Degradation rate at the Solid-Solid interface of sulfide-based solid Electrolyte-Cathode active material

All-solid-state lithium-ion batteries with sulfide-based solid electrolytes (SEs) are leading candidates for next-generation batteries because of the high lithium-ion conductivity and thermoplasticity of the SE. However, the cathode slowly degrades in harsh environments. Therefore, the degradation rate of the cathode is analyzed in this study using the root law for the half-cell. An argyrodite-type sulfide SE, LiNi0.5Co0.2Mn0.3O2 with LiNbO3 coating as a working electrode, and In-Li alloy as a counter electrode is used.

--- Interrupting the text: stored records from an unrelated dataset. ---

Computed values

1. FeAs$_{4}$ [C2/m, #12], (001) surface, 9.3 Å thick film: rev-vdW-DF2 WF 5.0 eV
2. AgCu3Zn4 [P4/mmm], neutral Ag-on-Cu antisite (site 2 of 3), 32-atom cell, from the pure elements: r2SCAN meta-GGA E$_{form}$ 0.1 eV
3. Hf2ZrTi2S10 [C2/m], sheet, 2 layers: SOGGA ionization potential (IP) 6.1 eV
4. Pd$_{3}$Te [I-4, #82]: r2SCAN+SOC volume per atom 17 A^3/atom
5. BaFe2H6 [P6/mmm], (10-11) surface, 9.2 Å film: r2SCAN meta-GGA specific surface energy 0.7 J m⁻²
6. MgCuP [P-62m, #189], (10-10) surface, 16.3 Å thick film: DFT (PBEsol) WF 3.2 eV
7. ZrS2Br2, Cl substituting for Br in a sheet, 25% Cl: HISS computed largest eigenvalue gap in the neighborhood of the Fermi level 2.925 eV, computed highest occupied to lowest unoccupied eigenvalue gap 2.925 eV
8. ordered In$_{0.6}$Ga$_{0.4}$Sb [I-4m2, #119], (100) surface, 9.0 Å thick film: DFT-LDA computed minimum direct energy gap 0.425 eV
9. Ti$_{4}$VC$_{2}$N$_{3}$ [R3m, #160], Ti-site Pb ($\mathrm{Pb_{Ti}}$) (site 1 of 4), on 1 of 16 sublattice sites: HSE06 hybrid DFT electronic DOS in a window of about ±0.4 eV centered on the Fermi energy 0.276 states/eV per atom
10. CaNi$_{4}$O$_{8}$ [R-3m, #166]: PBEsol+DMFT max. long-lived d moment (PM state) 1.732 Bohr magnetons, largest instantaneous d-electron local moment 1.811 Bohr magnetons
11. 1T-zirconium ditelluride: r2SCAN+rVV10 unit cell dimension a 3.980 angstrom, unit cell dimension c 6.736 angstrom; vs experiment: a = 3.95 Å (CdI2 type)
12. MoMnFeGa [F-43m, #216], (110) surface, 6.1 Å thick film: r2SCAN meta-GGA (remark: doubtful: the reference from which the result counts may be unsound) specific surface energy 1.6 J m⁻²
13. cubic inverse perovskite Ca$_{3}$GeO, Ge-site Cl (ClGe), on 1 of 8 sublattice sites: CAM-B3LYP largest local spin magnetic moment μ$_{spin}$ 0.055 Bohr magnetons
14. Zn$_{3}$Mo$_{2}$O$_{9}$ [P2$_{1}$/m, #11], Zn-site Ti (TiZn) (site 2 of 3), on 1 of 6 sublattice sites: DFT (PBEsol) M$_{tot}$ per cell 2 Bohr magnetons, largest local spin magnetic moment μ$_{spin}$ 0.573 Bohr magnetons
15. ordered GaP$_{0.375}$As$_{0.625}$ [P2, #3], neutral As self-interstitial ($\mathrm{As_{i}}$), supercell of 32 atoms: r2SCAN meta-GGA M$_{tot}$ per cell 1 Bohr magnetons, largest local spin magnetic moment μ$_{spin}$ 0.169 Bohr magnetons
16. Y$_{2}$CuAl$_{3}$ [Cm, #8]: DFT (PBEsol) volume per atom 20 A^3/atom
17. RbTiSe$_{2}$, slab model of the (001) surface, thickness: approx. 8 Å, indexing: ordered cell, substitution: S for outermost Se: r2SCAN meta-GGA electron affinity (EA) 3.7 eV
18. BaSi2 [P4332], Pd substituting for Si, 1 in 16: r2SCAN meta-GGA unit cell dimension a 6.736 angstrom, avg. dopant–NN distance (3 neighbors) 2.439 angstrom, volumetric strain based on volume per atom -0.226 %
19. γ-tungsten trioxide, W-site Mg (MgW) (site 1 of 2), on 1 of 8 sublattice sites: DFT (PBEsol) unit cell dimension a 7.660 angstrom, lattice constant b 7.673 angstrom, unit cell dimension c 10.85 angstrom, avg. dopant–NN distance (6 neighbors) 2.008 angstrom, volumetric strain based on volume per atom 2.874 %
20. Pd$_{6}$Ag$_{2}$B [Fm-3m, #225], (111) surface, 13.9 Å thick film: HSE06 hybrid DFT WF 4.7 eV
21. AsTe$_{2}$ [C2/m, #12]: HSE06 hybrid DFT computed highest occupied to lowest unoccupied eigenvalue gap 0.000 eV
22. K3Na2I5 [Immm], (010) surface, 13.7 Å film: r2SCAN+D3(BJ)-ATM computed bandgap 4.6 eV
23. calcium scandate [Cmcm, #63], Ca-site Na (NaCa), on 1 of 6 sublattice sites: AM05 (remark: doubtful: it includes the strain energy of another functional's geometry) energy of substitution 4.6 eV
24. Pt$_{2}$Au$_{2}$Cu$_{3}$ [P-1, #2], Au-site Zn (ZnAu), on 1 of 8 sublattice sites: DFT-LDA electronic DOS in a window of about ±0.4 eV centered on the Fermi energy 0.419 states/eV per atom
25. V$_{2}$S [P4/nmm, #129]: rVV10 electronic DOS in a window of about ±0.2 eV centered on the Fermi energy 0.832 states/eV per atom
26. MgCu$_{2}$SiSe$_{4}$ [Pmn2$_{1}$, #31], Si-site W (WSi), on 1 of 4 sublattice sites: PET-OMat-S (machine-learned potential) energy of substitution 2.3 eV
27. Hf5Ge3 [P63/mcm], Sc substituting for Hf (8-fold site), 1 in 20: r2SCAN meta-GGA electronic DOS in a window of about ±0.4 eV centered on the Fermi energy 0.466 states/eV per atom
28. high-temperature barium metasilicate, (001) surface, 12.4 Å thick film: PET-MAD-S 1.6 (machine-learned potential) specific surface energy 0.5 J m⁻²
29. PtPd$_{2}$Cu [Cmcm, #63], (010) surface, 7.7 Å thick film: HSE12s WF 5.2 eV
30. PdNiGe [P4/nmm, #129]: HSE03 electronic DOS in a window of about ±0.4 eV centered on the Fermi energy 0.157 states/eV per atom
31. ordered K$_{0.5}$Na$_{0.5}$TaS$_{3}$ [Cm, #8]: HSE06 hybrid DFT computed bandgap 0.7 eV
32. Lu$_{5}$ScSe$_{4}$S$_{4}$ [P1, #1]: DFT (PBEsol) computed bandgap 0.0 eV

The floating tests help determine the degradation under various potentials (4.25-4.55 V vs. Li/Li+) and temperatures (45-100 degrees C). The root law, explained by the decomposition layer growth on active material, is applicable under all durability test conditions. The results of the secondary-ion mass spectrometry showed that the increasing tendency of the normalized POx- fragment changes depending on the cathode potential. X-ray photoelectron spectroscopy revealed that the electrochemical decomposition of the SE is dominant at low cathode potentials, and the LiNbO3 coating is involved in a side reaction, which produces decomposed species such as phosphates and sulfates at higher potentials. These two side reactions control the cell performance of the cathode.

Automated summary

This study analyzed the degradation rate of the cathode in all-solid-state lithium-ion batteries with sulfide-based solid electrolytes. The results showed that the degradation was controlled by two side reactions, and the cathode's performance was influenced by the decomposition of the solid electrolyte and the involvement of a coating material.